Data Security and Privacy Model

This crucial model is used to separate classified and non-classified data – both current and historical – across all your IT systems. It is mapped onto IAM as they work together to safeguard compliance with GDPR and similar data protection regulations.

Metadata management strategy

Metadata management provides context to your information and helps both users and automated systems “read” it the right way. A metadata management strategy defines how metadata is managed, documented, controlled, and indexed, whether data cataloging is used and how your master data is governed. Having this strategy in place improves the way your IT systems work together and makes it easier to maintain them. 

Data metrics control

KPIs are essential for every business process as they enable you to keep things under control and understand trends and interdependencies. Same with the data you handle – it’s important to define essential metrics and their management processes. This will help you make sure your SLAs are met, identify trends, and take corrective measures to avoid bigger issues in the future. Moreover, it safeguards data availability and system scalability.

Documentation excellence

It’s imperative to accurately document all technical decisions about data platforms and models. To promote business productivity, you should have data platform maintenance and onboarding guides in place. This substantially reduces further maintenance efforts.
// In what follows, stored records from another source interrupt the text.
DFT results

monoclinic Lu₃TeS₂Br₃ (P2₁/m), gap: HSE06, wavelength: 589, thickness: 500 by r2SCAN+D4 with independent particles and HSE06's gap, where absorption reaches 1 per μm (remark: by direct transitions alone, 0.52 eV above the indirect gap) => threshold energy hν for an absorption coefficient of 1 per micron 2.75 eV
tetragonal Cd₂SiO₄ (I4̄2d) by PBE => ΔE_f -1.81 eV/atom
Computed values

| Compound | Space group | Theory | Remark | Magnetic moment [μB/atom] |
|---|---|---|---|---|
| Bi<sub>3</sub>SbTe<sub>6</sub> | R-3m, no. 166 | r2SCAN+rVV10 | - | 0.00 |
| AlCoFe<sub>4</sub>B<sub>2</sub> | I4/mcm, no. 140 | r2SCAN meta-GGA | - | 1.38 |
| TiMnSr<sub>2</sub>O<sub>6</sub> | Fm-3m, no. 225 | r2SCAN+U | - | 0.00 |
| SrAl2O4 | P21 | r2SCAN+rVV10 | - | 0.00 |
| Mn<sub>23</sub>CaF<sub>48</sub> | P1, no. 1 | r2SCAN+U | - | 0.07 |
| CoFe<sub>6</sub>Ge | R-3m, no. 166 | r2SCAN meta-GGA | - | 2.15 |
| SnAl<sub>31</sub> | Pm-3m, no. 221 | r2SCAN meta-GGA | - | 0.00 |
| AgPS | Pnma, no. 62 | r2SCAN+rVV10 | - | 0.00 |
| Pd5TlAs | P4/mmm | r2SCAN meta-GGA | - | 0.00 |
| Ti<sub>3</sub>Si<sub>4</sub> | Cmcm, no. 63 | r2SCAN meta-GGA | - | 0.00 |
| Nd5Bi3 | P63/mcm | r2SCAN+rVV10 | 4f moments left out | 0.00 |
| Si<sub>2</sub>BAs | R3m, no. 160 | r2SCAN meta-GGA | - | 0.00 |
| Ba<sub>4</sub>O<sub>3</sub> | R-3m, no. 166 | r2SCAN+rVV10 | - | 0.00 |
| TiTl<sub>2</sub>O<sub>3</sub> | Pnma, no. 62 | r2SCAN meta-GGA | - | 0.00 |
| W2O2(PO4)(P2O7) | P21/c | r2SCAN+U | - | 0.00 |
| ZnTiN2 | Pna21 | HSE06 hybrid DFT | - | 0.00 |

What is the best way to start?

Of course, data governance implementation is an ambitious project requiring substantial effort and investments. The length and delivery time of such projects has been deemed the major bottleneck for the application of data governance principles in 2020 according to the State of Data Governance Report. We can therefore recommend that it takes place on a step-by-step basis. Start immersing the practices with the backbone and extend the procedure with the processes most essential for your business goals.

Summary

It’s extremely likely that you are already employing some of the data governance practices without realizing it. You might not necessarily call it data governance, but you probably have unspoken rules and regulations that you follow to organize and manage information. So why not go further? By implementing proper data management solutions, you can instantly improve your business processes, save time and money, and make room for valuable opportunities.